Having no previous experience doing security work, AJSC struggled for three years to establish a networking structure on the local level. Networks were created through first identifying stakeholders, signing memorandums of understanding or contracts with the identified partners and allowing a space of trust to build between them.
Recently, the AJSC had the government sign the access to information law and safety of media outlets to work freely. “We consider this a great achievement,” Sharifi says.
Networking is the key in fostering supporting journalists
AJSC structure works on two levels: supporting journalists kidnapped by Taliban, ISIS, or mafia groups and supporting journalists arrested by the Government through various tactics that help them react according to the different situations.
AJSC is represented in eight provinces through representatives who work as focal points. According to Sharifi, these representatives know their own communities very well and understand the dynamics needed to make advocacy a success.
They do some advocacy activities, collect data for cases and record them in order to solve them. This work is done through their connections of local people and dignitaries who have their say in their respective communities, in order to affect the decision making to save a journalist kidnapped by Taliban or the mafia.

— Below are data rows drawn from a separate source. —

First-principles data

formula & method & log10 k$_{f}$(200 °C) in s⁻¹ & log10 k$_{f}$(300 °C) in s⁻¹ & log10 k$_{f}$(400 °C) in s⁻¹ & log10 of the backward rate constant in site⁻¹ s⁻¹ at 300 °C and unit coverages \\
\hline
cyclo[C(CHCH)CHCHCHCHCH]* → cyclo[C(CHC)CHCHCHCHCH]* + H* on Ru(10$\bar{1}$5) & harmonic transition-state theory on RPBE//rev-vdW-DF2 & 9.2 & 10.0 & 10.6 & 5.4 \\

Calculated properties

According to WC+SOC, a nanosheet of MoS2 has an electron effective mass of 0.42 m_e.
According to DFT-LDA, Na2GeO3 (Cmc2_1, #36) (at a pressure of 5 GPa) has an electron effective mass of 0.42 m_e.
According to mBJ, Zn5HgSe6 (Pm, #6) (+1% biaxial strain parallel to (001)) has an electron effective mass of 0.18 m_e.
At the r2SCAN+rVV10 level, AlIn4P5 (R3m, #160) (+2% [0001] uniaxial strain) shows an electron effective mass of 0.10 m_e.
DFT results

1. Ir1 La1 Si1 (P213): r2SCAN with spin-orbit coupling r2SCAN average energy separation of spin-split bands at the Fermi level 82 meV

Computed values

Within r2SCAN, 193Ir Mössbauer spectroscopy of FeCoIr6 (P4/mmm, No. 123) is found to have a mean IS (vs. metallic Ir) of 0.40 mm/s.
193Ir Mössbauer spectroscopy of La3Ir4P4 (Immm, No. 71) was studied in r2SCAN, where its mean IS (vs. metallic Ir) equals -0.19 mm/s.
Within r2SCAN, 193Ir Mössbauer spectroscopy of Nb3Ir4Zn (P4/mmm, No. 123) is found to have a mean IS (vs. metallic Ir) of 0.75 mm/s.
193Ir Mössbauer spectroscopy of GeIrSe (P21, No. 4) was studied in r2SCAN, where its mean IS (vs. metallic Ir) equals -0.32 mm/s.
193Ir Mössbauer spectroscopy of Zr2Ir2BiSb (Pm, No. 6) was studied in r2SCAN, where its mean IS (vs. metallic Ir) equals 0.30 mm/s.
Within r2SCAN, 193Ir Mössbauer spectroscopy of Y4ScIr5 (P4/mmm, No. 123) is found to have a mean IS (vs. metallic Ir) of 1.29 mm/s.
193Ir Mössbauer spectroscopy of VMn3Ir4 (Pmmm, No. 47) was studied in r2SCAN, where its mean IS (vs. metallic Ir) equals 0.83 mm/s.
193Ir Mössbauer spectroscopy of NbIr3Al2 (P4/mmm, No. 123) was studied in r2SCAN, where its mean IS (vs. metallic Ir) equals 0.19 mm/s.
Within r2SCAN, the 193Ir Mössbauer spectrum of Nd5Ir3 (P4/ncc) is found to have a mean IS (vs. metallic Ir) of 2.35 mm/s.
Within r2SCAN, 193Ir Mössbauer spectroscopy of La2TiIr3Si4 (P-4m2, No. 115) is found to have a mean IS (vs. metallic Ir) of 0.90 mm/s.
193Ir Mössbauer spectroscopy of Ti2NbIr5 (Pbam, No. 55) was studied in r2SCAN, where its mean IS (vs. metallic Ir) equals 0.84 mm/s.
The 193Ir Mössbauer spectrum of Ti7Rh4Ir2B8 (Pm) was studied in r2SCAN, where its mean IS (vs. metallic Ir) equals 0.74 mm/s.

First-principles data

Task: estimate the RPBE result for interstitial C at the (131) twin boundary in C54 TiSi2 (one solute atom per 0.73 nm², with a the shortest axis and c the longest) (remark: not checked against measurements).
Answer: segregation energy at the most stable site, relative to an interstitial site in bulk TiSi₂ (negative = favourable) -1.25 eV

Q: What does RPBE give for interstitial N at the coincidence interface of C54 TiSi2(001) with Si-terminated 3C-SiC(111) (one solute atom per 0.59 nm², matched at 3:7 surface cells, rotated by 10.7°, SiC strained by 1.6% and 1%, with a the shortest axis and c the longest) (remark: not checked against measurements; an idealized interface, with no sites tried inside the SiC)?
A: The segregation energy at the most stable site, relative to an interstitial site in bulk TiSi₂ (negative = favourable) is -2.37 eV.

Task: estimate the r2SCAN meta-GGA result for interstitial C at the metastable form of the coincidence interface of C54 TiSi2(001) with N-terminated TiN(111) (one solute atom per 1.38 nm², matched at 7:19 surface cells, rotated by 4.2°, TiN strained by -3.1% and -3.6%, with a the shortest axis and c the longest) (remark: not checked against measurements; an idealized interface, with no sites tried inside the TiN; the clean interface may be only metastable).
Answer: segregation energy at the most stable site, relative to an interstitial site in bulk TiSi₂ (negative = favourable) -2.23 eV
| Crystal | Symmetry | Functional | Result |
|---|---|---|---|
| C9H15NOS | P-1 | r2SCAN+rVV10 | mean Bader charge (C) 0.10 e; mean Bader charge (H) 0.07 e; mean Bader charge (O) -1.19 e; mean Bader charge (N) -1.09 e; mean Bader charge (S) 0.23 e |
| O3 Po1 Sr1 | P2_1/c | DFT (r2SCAN) | mean Bader charge (Sr) 1.64 e; mean Bader charge (Po) 2.21 e; mean Bader charge (O) -1.28 e |
| Ga3 Nb12 Si1 | Pmmm | DFT (r2SCAN) | mean Bader charge (Nb) 0.33 e; mean Bader charge (Ga) -0.90 e; mean Bader charge (Si) -1.20 e |
| P2 Pu1 Rb1 S7 | P2_1/c | DFT (r2SCAN) | mean Bader charge (Rb) 0.86 e; mean Bader charge (Pu) 1.89 e; mean Bader charge (P) 1.64 e; mean Bader charge (S) -0.86 e |
| defect spinel Zn2Ti3O8 | - | DFT (r2SCAN) | mean Bader charge (Zn) 1.38 e; mean Bader charge (Ti) 2.34 e; mean Bader charge (O) -1.22 e |
| Al1 Zn2 Zr3 | Cmmm | DFT (r2SCAN) | mean Bader charge (Zr) 0.99 e; mean Bader charge (Zn) -0.99 e; mean Bader charge (Al) -0.99 e |
| Ca2 Si5 Sr2 Zn3 | P-6m2 | DFT (r2SCAN) | mean Bader charge (Sr) 1.36 e; mean Bader charge (Ca) 1.42 e; mean Bader charge (Zn) -0.26 e; mean Bader charge (Si) -0.96 e |
| Co1 Gd1 In5 | P4/mmm | DFT (r2SCAN) | mean Bader charge (Gd) 1.30 e; mean Bader charge (Co) -0.48 e; mean Bader charge (In) -0.16 e |
| Ir1 N2 Sr2 | I4/mmm | DFT (r2SCAN) | mean Bader charge (Sr) 1.47 e; mean Bader charge (Ir) 0.01 e; mean Bader charge (N) -1.47 e |
| Cl6 Cs2 Hg1 Sn1 | Fm-3m | r2SCAN+rVV10 | mean Bader charge (Cs) 0.89 e; mean Bader charge (Hg) 0.90 e; mean Bader charge (Sn) 1.39 e; mean Bader charge (Cl) -0.68 e |
| Ca2 Mg4 Zn1 | R-3m | DFT (r2SCAN) | mean Bader charge (Ca) 1.22 e; mean Bader charge (Mg) -0.15 e; mean Bader charge (Zn) -1.86 e |
| Ra2CmMoO6 | I4/mmm | r2SCAN+U | mean Bader charge (Ra) 1.62 e; mean Bader charge (Cm) 2.06 e; mean Bader charge (Mo) 2.64 e; mean Bader charge (O) -1.32 e |
| C3 Cl7 Mo1 O1 S2 | Pc | r2SCAN+U+rVV10 | mean Bader charge (Mo) 2.24 e; mean Bader charge (C) 0.05 e; mean Bader charge (O) -0.74 e; mean Bader charge (S) 0.42 e; mean Bader charge (Cl) -0.36 e |
| C26H18F8N4O8 | P-1 | r2SCAN+rVV10 | mean Bader charge (C) 0.65 e; mean Bader charge (H) 0.22 e; mean Bader charge (O) -1.24 e; mean Bader charge (N) -1.35 e; mean Bader charge (F) -0.68 e |
| Ge5 Se4 Te1 | C2/m | DFT (r2SCAN) | mean Bader charge (Ge) 0.66 e; mean Bader charge (Te) -0.44 e; mean Bader charge (Se) -0.71 e |
| Rh1 S2 Zr6 | Pnnm | DFT (r2SCAN) | mean Bader charge (Zr) 0.93 e; mean Bader charge (Rh) -2.34 e; mean Bader charge (S) -1.63 e |
| Ca3Rh2Cu | P4/mmm | DFT (r2SCAN) | mean Bader charge (Ca) 1.27 e; mean Bader charge (Rh) -1.41 e; mean Bader charge (Cu) -0.98 e |
| ScZn | Pnma | DFT (r2SCAN) | mean Bader charge (Sc) 1.39 e; mean Bader charge (Zn) -1.39 e |
| In1 La1 Mg1 | Imma | DFT (r2SCAN) | mean Bader charge (La) 1.07 e; mean Bader charge (In) -1.85 e |
| Ni2 Zr1 | Cmcm | DFT (r2SCAN) | mean Bader charge (Zr) 1.55 e; mean Bader charge (Ni) -0.78 e |
| Al7 Ca2 Pd1 | P-4m2 | DFT (r2SCAN) | mean Bader charge (Ca) 1.37 e; mean Bader charge (Pd) -1.94 e; mean Bader charge (Al) -0.11 e |
| K3 Pu2 S6 Ti1 | C2/m | DFT (r2SCAN) | mean Bader charge (K) 0.80 e; mean Bader charge (Pu) 1.81 e; mean Bader charge (Ti) 1.74 e; mean Bader charge (S) -1.30 e |
| Ba1 Ca1 Ge3 | Cmcm | DFT (r2SCAN) | mean Bader charge (Ba) 1.26 e; mean Bader charge (Ca) 1.37 e; mean Bader charge (Ge) -0.88 e |
| Ba2HoCu3O6 | P4/mmm | r2SCAN+U | mean Bader charge (Ba) 1.53 e; mean Bader charge (Ho) 2.20 e; mean Bader charge (Cu) 0.86 e; mean Bader charge (O) -1.31 e |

When cases are beyond the representatives’ capacities, the AJSC headquarters located in Kabul interfere. They make the government and intelligence forces take part in solving the problem through a pressure group of local organizations’ networks. Working with a government that “does not like journalists” is very difficult, Sharifi notes. “We have to find ways to work with the government as lots of assistance comes from its side in big cities when trying to release kidnaped journalists by Taliban.”
When the government arrests a journalist, AJSC works on the local and international levels to advocate the case. They partner with International organizations such as International Media Support (IMS) among others to practice some pressure over the government. They issue condemnation statements to release the arrested media workers. Sharifi added: “This work needs continuous follow up. Otherwise the government does not react immediately and will think that no one is following up the case.”
On the contrary, when Taliban or the mafia kidnap a media worker, the AJSC does not release any statements. This might make these groups increase the amount of ransom needed. Instead, AJSC uses “non-conventional methods” to deal with each case under such “non-conventional circumstances” as Sharifi explained.
Key success achieved by AJSC
The AJSC works on providing local and psychosocial support to journalist and media organizations, as well as supporting media female workers. 70 percent of media workers are traumatized and thus they need counseling.
The traditions in Afghanistan limits women from working in general and working in media in particular. AJSC has helped so far in supporting one lady to work as a TV presenter who works exclusively on women’s journalism. It also has a female coordinator in Kabul and two others in another two big cities. They highlight female journalists’ cases.
Moreover, AJSC does not see safety as an abstract issue. Rather, they consider it broadly as ethics of journalism. “When a journalist violates the laws, we do nothing,” Sharifi says. “Journalists must be aware about the governing laws and abide by them properly”.